The Collaboration on Objects for Reuse and Exchange (CORE) will develop a general data model to let federal, state, local and tribal programs share criminal justice information.

Justice CIO Vance Hitch added it would be possible to expand the National Information Exchange Model (NIEM) to include all federal activities.

Hitch, along with Homeland Security CIO Steve Cooper, announced the new initiative yesterday at the kickoff of the Global Justice XML Data Model Developers Workshop in Arlington, Va.

NIEM will use the Global JXDM as the base for a wider vocabulary, the two CIOs said.
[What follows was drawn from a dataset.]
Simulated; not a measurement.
{"formula": "C10H9Cl2NO3", "space_group": "P-1", "property": "refractive index and optical absorption", "method": {"name": "r²SCAN+rVV10 by independent particles, moved to HSE06's gap, without excitons, local fields, phonons or spin–orbit coupling", "program": "dft", "known_error": "In our tests on three crystals of molecules or rare-gas atoms the refractive index was 6 to 9% too high, partly because their relaxed cells are denser than the measured ones."}, "notes": ["Local fields, which are strong in a molecule or a molecular ion, would lower the index most along its bonds, and can halve the birefringence, though they hardly changed a carbonate's.", "The onsets rest on HSE06's gap, which is too narrow in such crystals, and leave out excitons, which lower a real edge and so take back much of that error, or reverse it. In our two tests, that gap lay 0.3 and 0.4 eV above the measured edge of absorption.", "Coordinates of k are in the reciprocal axes of the conventional cell.", "The remaining notes are on the crystal's structure and ground state.", "In a crystal of molecules, the gap in r²SCAN+rVV10 was typically 35 to 45% narrower than by G₀W₀ in our tests."], "structure": {"cell": {"a": 4.811, "b": 8.6, "c": 13.258, "alpha": 72.91, "beta": 81.43, "gamma": 83.78}, "sites": [["C", "2i", 0.0528, 0.0177, 0.1727], ["C", "2i", 0.063, 0.2389, 0.4626], ["C", "2i", 0.0706, 0.176, 0.2979], ["C", "2i", 0.0948, 0.7617, 0.1169], ["C", "2i", 0.151, 0.7071, 0.7287], ["C", "2i", 0.1567, 0.6431, 0.5612], ["C", "2i", 0.1798, 0.1484, 0.3939], ["C", "2i", 0.2344, 0.915, 0.1103], ["C", "2i", 0.2568, 0.6181, 0.658], ["C", "2i", 0.282, 0.6495, 0.0646], ["H", "2i", 0.0302, 0.6926, 0.1991], ["H", "2i", 0.0997, 0.2112, 0.9204], ["H", "2i", 0.2322, 0.6829, 0.8038], ["H", "2i", 0.2436, 0.5729, 0.507], ["H", "2i", 0.2681, 0.9882, 0.0273], ["H", "2i", 0.2992, 0.4391, 0.039], ["H", "2i", 0.3509, 0.0568, 0.4143], ["H", "2i", 0.4078, 0.0602, 0.2242], ["H", "2i", 0.4418, 0.8853, 0.1374], ["O", "2i", 0.1713, 0.5117, 0.0769], ["O", "2i", 0.2048, 0.9641, 0.8274], ["O", "2i", 0.4848, 0.3158, 0.9851], ["N", "2i", 0.1948, 0.0848, 0.2286], ["Cl", "2i", 0.197, 0.2058, 0.5823], ["Cl", "2i", 0.479, 0.5348, 0.3065]], "relaxed_in": "r²SCAN+rVV10", "starting_structure": "a measured one from the Crystallography Open Database"}, "values": {"refractive_index_at_long_wavelengths": 1.75, "electronic_permittivity": 3.07, "refractive_index_at_589_nm": 1.79, "refractive_index_at_589_nm_by_polarisation": {"at 49° from b": 1.6, "at 35° from a": 1.87, "at 23° from c": 1.89}, "birefringence_at_long_wavelengths": 0.257, "birefringence_at_589_nm": 0.293, "abbe_number": 26, "onset_of_direct_absorption_at_1_per_μm_eV": 4.84, "onset_above_band_gap_eV": 0.02, "onset_of_direct_absorption_at_10_per_μm_eV": 4.84, "direct_absorption_at_589_nm_per_μm": 0, "efficiency_of_an_ideal_solar_cell_0.5_μm_thick_by_direct_absorption_percent": 0.0}, "ground_state": {"method": "r²SCAN+rVV10", "program": "dft", "energy_above_hull_meV_per_atom": 227, "magnetic_order": "none"}, "notes_on_the_results": {"notes": ["Every transition is moved up by 0.79 eV, which makes the least direct gap 4.84 eV, as in HSE06. The band gap in HSE06 is 4.81 eV, and without phonons nothing is absorbed between the two.", "The transition across r²SCAN+rVV10's least direct gap, at a point near k = (0.45, −0.06, 0.06), is allowed: its Kane energy 2|p|²/m is 1.43 eV, as a mean over polarisations.", "Some polarisation reaches 1 per μm at 4.84 eV, and at 5.04 eV all of them do, a spread of 0.20 eV. The first polarisation lies at 22° from c and the last at 50° from a, 89° apart.", "Up to 12 eV, the mean ε₂, smoothed by 0.1 eV, has peaks of 5.1 at 5.4 eV, 2.0 at 6.6 eV, 1.7 at 7.9 eV and 3.3 at 11.4 eV.", "The remaining notes are on the crystal's structure and ground state.", "Its volume ends 7% smaller than in the measured structure from which it began. The calculation leaves out thermal and zero-point expansion."]}, "run_times": {"this_property": ["HSE06 single point with band energies (50 atoms, 12 k-points, bands at 9 k-points): 63 s on 16 vCPUs (Intel Xeon).", "r²SCAN+rVV10 single point with independent-particle optics (50 atoms, 36 k-points, 18-point k-mesh for the optics, 210 bands, k·p interpolation between the k-points): 33 s on 16 vCPUs (Intel Xeon).", "r²SCAN+rVV10 single point with independent-particle optics (50 atoms, 36 k-points, 1 k-point for the optics, 77 empty bands): 37 s on 16 vCPUs (Intel Xeon).", "Together these used 35 vCPU-minutes."]}}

Justices Infrastructure and Standards Working Group created JXDM to improve data sharing between state law enforcement agencies and the department.

The partnership will let Homeland Security reuse components of Global JXDM model for some of its own XML data modeling, Cooper said.
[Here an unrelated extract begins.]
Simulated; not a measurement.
{"formula": "C18S2F10", "space_group": "P-1", "property": "refractive index and optical absorption", "method": {"name": "r²SCAN+rVV10 by independent particles, moved to HSE06's gap, without excitons, local fields, phonons or spin–orbit coupling", "program": "dft", "known_error": "In our tests on three crystals of molecules or rare-gas atoms the refractive index was 6 to 9% too high, partly because their relaxed cells are denser than the measured ones."}, "notes": ["Local fields, which are strong in a molecule or a molecular ion, would lower the index most along its bonds, and can halve the birefringence.", "The onsets rest on HSE06's gap, which is too narrow in such crystals, and leave out excitons, which lower a real edge and so take back much of that error, or reverse it. In our two tests, that gap lay 0.3 and 0.4 eV above the measured edge of absorption.", "The remaining notes are on the crystal's structure and ground state.", "In a crystal of molecules, the gap in r²SCAN+rVV10 was typically 35 to 45% narrower than by G₀W₀ in our tests."], "values": {"refractive_index_at_long_wavelengths": 1.97, "electronic_permittivity": 3.9, "refractive_index_at_589_nm": 2.11, "refractive_index_at_589_nm_by_polarisation": {"at 36° from a": 1.51, "at 3° from b": 2.18, "at 28° from c": 2.51}, "birefringence_at_long_wavelengths": 0.802, "birefringence_at_589_nm": 0.997, "abbe_number": 8.0, "onset_of_direct_absorption_at_1_per_μm_eV": 3.04, "onset_above_band_gap_eV": 0.16, "onset_of_direct_absorption_at_10_per_μm_eV": 3.09, "direct_absorption_at_589_nm_per_μm": 0, "efficiency_of_an_ideal_solar_cell_0.5_μm_thick_by_direct_absorption_percent": 4.3}, "structure": {"cell": {"a": 7.569, "b": 7.689, "c": 12.99, "alpha": 84.34, "beta": 87.32, "gamma": 70.19}, "sites": [["C", "2i", 0.0176, 0.317, 0.0335], ["C", "2i", 0.066, 0.6008, 0.0595], ["C", "2i", 0.0869, 0.4149, 0.0961], ["C", "2i", 0.1396, 0.205, 0.617], ["C", "2i", 0.1625, 0.0217, 0.6527], ["C", "2i", 0.1767, 0.3664, 0.1957], ["C", "2i", 0.2091, 0.3101, 0.6735], ["C", "2i", 0.2175, 0.5184, 0.229], ["C", "2i", 0.228, 0.2019, 0.2607], ["C", "2i", 0.2526, 0.9444, 0.745], ["C", "2i", 0.2985, 0.2329, 0.7659], ["C", "2i", 0.3037, 0.5065, 0.3225], ["C", "2i", 0.3165, 0.1893, 0.3533], ["C", "2i", 0.3229, 0.0475, 0.8043], ["C", "2i", 0.3551, 0.3409, 0.3845], ["C", "2i", 0.4134, 0.0041, 0.9038], ["C", "2i", 0.4497, 0.1602, 0.9355], ["C", "2i", 0.4677, 0.8436, 0.9712], ["S", "2i", 0.1507, 0.7156, 0.143], ["S", "2i", 0.3803, 0.3538, 0.8469], ["F", "2i", 0.0295, 0.1405, 0.0602], ["F", "2i", 0.0484, 0.2788, 0.5296], ["F", "2i", 0.0953, 0.9214, 0.5981], ["F", "2i", 0.1844, 0.4865, 0.6404], ["F", "2i", 0.1971, 0.0504, 0.2362], ["F", "2i", 0.2664, 0.7692, 0.7746], ["F", "2i", 0.3361, 0.6533, 0.3534], ["F", "2i", 0.3656, 0.0309, 0.4138], ["F", "2i", 0.4402, 0.3247, 0.4737], ["F", "2i", 0.4451, 0.6868, 0.9474]], "relaxed_in": "r²SCAN+rVV10", "starting_structure": "a measured one from the Crystallography Open Database"}, "ground_state": {"method": "r²SCAN+rVV10", "program": "dft", "energy_above_hull_meV_per_atom": 278, "magnetic_order": "none"}, "notes_on_the_results": {"notes": ["Every transition is moved up by 0.59 eV, which makes the least direct gap 2.89 eV, as in HSE06. That is also its band gap, to within 0.02 eV.", "The transition across r²SCAN+rVV10's least direct gap, at Γ, is weak: its Kane energy 2|p|²/m is 0.04 eV, as a mean over polarisations. The first transition at that point whose mean Kane energy is 1 eV or more lies 0.72 eV higher.", "Some polarisation reaches 1 per μm at 3.04 eV, and at 4.12 eV all of them do, a spread of 1.08 eV. The first polarisation lies at 31° from b and the last at 31° from a, 85° apart.", "Up to 10 eV, the mean ε₂, smoothed by 0.1 eV, has 6 peaks, of which the lowest in energy and the most prominent are 5.7 at 3.9 eV, 3.3 at 5.3 eV, 2.7 at 6.2 eV and 1.6 at 7.4 eV.", "Sunlight (AM1.5G) offers 2.6 mA/cm² above the band gap of 2.88 eV, of which a film 500 nm thick on a mirror, with no reflection at its front, absorbs 1.8. With only the radiative loss of a perfect absorber with that gap, a film's efficiency would be 4.3%."]}, "run_times": {"this_property": ["HSE06 single point with band energies (60 atoms, 12 k-points, bands at 6 k-points): 69 s on 32 vCPUs (Intel Xeon).", "r²SCAN+rVV10 single point with independent-particle optics (60 atoms, 32 k-points, 16-point k-mesh for the optics, 314 bands, k·p interpolation between the k-points): 1.9 min on 16 vCPUs (Intel Xeon).", "r²SCAN+rVV10 single point with independent-particle optics (60 atoms, 32 k-points, 1 k-point for the optics, 81 empty bands): 56 s on 16 vCPUs (Intel Xeon).", "Together these used 81 vCPU-minutes."]}}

DHS adopted the model because it saw no benefit in recreating what had already been done by the Department of Justice. That makes zero sense, Cooper said.

Speakers at the workshop said it makes sense for other agencies to use the data model for XML projects rather than create new models from scratch.

Use of a shared model will facilitate sharing of data among agencies because the vocabulary would be the same, said Michael Daconta, metadata program manager at Homeland Security.

Daconta and Jeremy Warren, Justices enterprise architecture specialist, oversaw the creation of CORE.

Development on the Global JXDM model itself will continue as well, Warren said.